A support bracket fixes the linier actuator at the top and the bottom, end of the actuator is bolted to a foot that is welded on the lower end of the 2 1/2" pipe. The gap between the two pipes is filled with a bushing that allows the inner pipe to slide easily through the outer pipe but which prevents more that 1 inch of play in the leg even when fully extended. Due to the locations of the limit switches, only 2 1/2" of the bushing remains in the outer pipe when the leg is fully extended, but the need to fully extend the legs will be rare as less than 20 inches is needed to allow for the bottom cabin hatches to be opened for easy access into and out of the water.

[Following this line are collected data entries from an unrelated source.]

Calculated properties

ordered Si₀.₆₂₅Ge₀.₃₇₅ (space group P4̄3m), -1% (110) biaxial strain by B3LYP => calculated band gap 1.58 eV
hexagonal Laves phase Fe₂Ti, +1% (112̄0) biaxial strain by PBEsol => V/N 11.9 Å³ per atom; vs lab value: unstrained Fe2Ti (P63/mmc): volume = 13.00 Å³/atom (diffraction)
Cr₂WB₃ (space group C2/m) by PBE (remark: doubtful: it includes the strain energy of another functional's geometry) => relative energy vs. Amm2 ordering 9.368 meV per atom
ordered Ba₀.₅Sr₀.₅Hf₀.₅Zr₀.₅O₃ (space group P4₂/mmc) by PBEsol => relative energy vs. F4̄3m ordering 0.220 meV per atom
AlScLa₂O₆ (space group I4/m), -0.8% (001) biaxial strain by r²SCAN => V/N 11.9 Å³ per atom
ZnBi₃N (space group Pm3̄m) by PET-OMat-S (machine-learned potential) => formation energy per atom 0.58 eV per atom
orthorhombic tridymite (silicon dioxide) (space group C222₁), +0.5% [100] uniaxial strain by PBEsol (remark: doubtful) => hole conductivity effective mass (directional harmonic mean) 2.322 m_e
lutetium disilicide (LuSi₂) (space group P6/mmm), +1.5% (0001) biaxial strain by PBE => a-axis lattice constant 4.158 Å, lattice constant c 3.742 Å, crystal density 6.851 g/cc, average nearest-neighbour interatomic distance 2.615 Å, min. Lu–1NN distance 3.043 Å, distance from Lu to its farthest first-shell neighbor 3.043 Å; vs lab value: unstrained LuSi2 (P6/mmm): a = 3.75, c = 4.05 Å (diffraction); unstrained LuSi2 (phase not stated): density = 7.81 g/cm³ (X-ray density)
cubic VSrO₃, P = 12 GPa by r²SCAN (remark: doubtful) => V/N 10.8 Å³ per atom; vs lab value: VSrO3 (Pm-3m) at ambient pressure: volume = 11.35 Å³/atom (diffraction)
GeBi₂Te₄, nanosheet by LDA (VWN) => calculated band gap 0.39 eV
In₆Se₇ (space group P2₁/m), +1.6% strain along [010], no Poisson relaxation by r²SCAN => energy difference ΔE with respect to the unstrained lattice 1.544 meV per atom, axial stress under uniaxial loading (tensile positive) 1.214 GPa
Ga2AlSbN2As2 (space group P3m1) by PBE => electronic density of states near the Fermi level (within about 0.2 eV) 0.200 states/eV per atom
PtCoMn₂ (space group P4/mmm) by PBEsol (remark: without LO-TO splitting) => ω_max(Γ) 302 1/cm
MgZnO2 (space group R-3m), -1.5% biaxial strain in the (0001) plane by PBE+D3(BJ) => V/N 9.4 Å³ per atom
tin(IV) selenide (SnSe₂), nanosheet, uniaxial strain ε_yy = +2.4%, y in-plane and ⊥ shortest lattice vector by PET-OMat-S (machine-learned potential) => energy difference ΔE with respect to the unstrained lattice 3.898 meV per atom, σ_2D (uniaxial, tensile positive) 1.178 N/m
fcc Fe (space group Fm-3m) by SevenNet-0 (machine-learned potential) (remark: not the ground state) => K_0 36 GPa; vs lab value: bulk modulus = 127 GPa (fcc, zero-pressure value from linear pressure fit, synchrotron X-ray diffraction)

* CuAu-ordered In0.5Ga0.5P (space group P-4m2), +3% biaxial strain in the (001) plane: GFN1-xTB (tight binding) strain energy Es 12.03 meV/atom, mean in-plane stress σ∥ (positive = tensile) 2.591 GPa
* barium tin sulfide (BaSnS2) (space group P21/c): LDA shortest S–neighbor distance in the first coordination shell 2.508 Å, first-shell S bond distance (max.) 2.604 Å
* ordered Na0.5Li0.5NbO3 (space group R3), +2% uniaxial strain along [0001]: PBEsol lattice parameter a 5.309 Å, c lattice constant 14.07 Å, density 4.520 g/cm^3, average nearest-neighbor distance ⟨dNN⟩ 1.954 Å, shortest O–neighbor distance in the first coordination shell 1.881 Å, first-shell O bond distance (max.) 2.297 Å
* ordered ZnS0.625Se0.375 (space group P3m1), +2% uniaxial strain along [1-100]: PBEsol average volume per atom 20.6 A^3/atom
* Ti3TaNb4Ru8 intermetallic (space group P4mm), at 8 GPa: PET-OMat-S (machine-learned potential) average volume per atom 15.0 A^3/atom
* ZnSiSb2 (space group I-42d): PBE density 4.928 g/cm^3, average nearest-neighbor distance ⟨dNN⟩ 2.633 Å, lattice parameter a 6.132 Å, c lattice constant 12.08 Å, mean Si-site bond distance (CN = 4) 2.624 Å
* bismuth arsenide (Bi7As3) (space group Cm), -1% biaxial strain in the (010) plane: PBE average volume per atom 32.1 A^3/atom
* ordered W0.5Mo0.5S2 (space group P-6m2): GW (G0W0 from LDA) calculated energy gap 1.35 eV; vs lab value: W0.5Mo0.5S2 (alloy, P63/mmc): band gap = 1.4 eV (photoluminescence at ambient conditions)
* rubidium yttrium sulfide (RbYS2) (space group R-3m), +2% biaxial strain in the (11-20) plane, other dimensions held: PET-OMAD-S (machine-learned potential) strain energy Es 6.672 meV/atom, mean in-plane stress σ∥ (positive = tensile) 1.963 GPa
* selenium disulphide (SeS2) (space group C2), at 1 GPa: PBE+D3(BJ) first-shell Se bond distance (max.) 2.428 Å, (V − V0)/V0 -6.138 %
* Cu2TlSe2O10 (space group C2/m): HSE06 net spin moment 0.07 μ_B/atom
* LaRhGa3 intermetallic (space group I4mm): r2SCAN average volume per atom 19.8 A^3/atom
* vanadium(IV) carbide (VC) (space group Fm-3m), on the lattice of TaC: LDA DOS near EF (about ±0.2 eV) 0.801 states/eV per atom, mean carrier speed at the Fermi energy 3.558 10⁵ m/s, highest spin magnetic moment among all atomic sites 0.000 Bohr magnetons
* H2CdO2 (space group P-3m1): PBEsol+D3(BJ) calculated direct gap Eg,dir 1.906 eV
* ordered In0.125Ga0.125Al0.75N (space group Pm), +2.4% uniaxial strain along [010]: PET-MAD-S 1.6 (machine-learned potential) average volume per atom 11.3 A^3/atom
* Si3Ge2Sn (space group P3m1), +1.5% uniaxial strain along [1-100]: PBEsol average volume per atom 23.3 A^3/atom
* lithium magnesium zirconium oxide (Li2MgZrO4) (space group I-4m2), +0.8% uniaxial strain along [001]: rigid-ion Morse (force field) average volume per atom 10.0 A^3/atom
* neodymium cobalt boride (Nd5Co21B4) (space group P6/mmm): PBE lattice parameter a 5.085 Å, c lattice constant 17.56 Å; vs lab value: a = 5.099, c = 17.652 Å (diffraction)
* magnesium lanthanum titanium oxide (MgLaTiO4) (space group I4mm): PBEsol average volume per atom 12.1 A^3/atom
* TaW3S2Se6 (space group Pm), -1.5% uniaxial strain along [001]: LDA average volume per atom 18.9 A^3/atom
* Ge4N4OS (space group Cm), -2% biaxial strain in the (001) plane: HSE06@PBE calculated energy gap 4.23 eV
* SnSi5C6 (space group P31m): r2SCAN average volume per atom 11.1 A^3/atom
* calcium lanthanum titanium oxide (CaLa2TiO6) (space group P21/c), -1.5% uniaxial strain along [010]: LDA calculated direct gap Eg,dir 3.389 eV
* ordered Cd0.5Hg0.5S0.5Te0.5 (space group Pmm2): PBE E_f -0.34 eV/atom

That bushing is made from aluminum retaining rings that are spot welded in place at either end. Next is two rings of nylon plastic, aka $2 cutting board from Target. These actually wear the most against the outer pipe. Between the nylon rings is a 7" section of 3" PVC Sch 40 pipe. There is a gap between the 3" PVC pipe and the inner 2 1/2" aluminum pipe and that was filled with epoxy. A housing made from 1/16" sheet aluminum, 1/8" sheet for the ends and more 3 1/3" pipe. Its held together with 1/4" bolts that are threaded into tapped holes in short pieces of 1" angle that are stop welded to the actuator support and the 1/8" end plates for the housing.
(7) The forward legs are installed against the back of the cabin bulkhead. (8) The rear legs are mounted at the front end of the engine compartment. It at first seems like an odd choice as opposed to the rear end of the engine compartment and so closer to the rear of the sub but it is actually a better location mainly for the reason that it places the rear and front legs closer together. In doing so we can more easily land and level the sub on a steeper incline. If the front and rear legs were further from each other it would be necessary to lower one set or the other more in order to maintain a level keel when coming to rest on the bottom.
After cutting the holes in the bottom of the hull the tops of the outer tubes were welded into place. The top of the tube is welded to the back side of the cabin bulkhead about 16 inches beneath the roof. The next step was the install the 34 inch linier actuator, but it was not clear to me until I was climbing into the hull with the linier actuator in hand, that you can not put a 34 inch linier actuator in to a hole that has a ceiling 16 inches above it. Perhaps I should say the new view ports into the front trim tank for for ease of inspecting the compartment, but that is not the truth.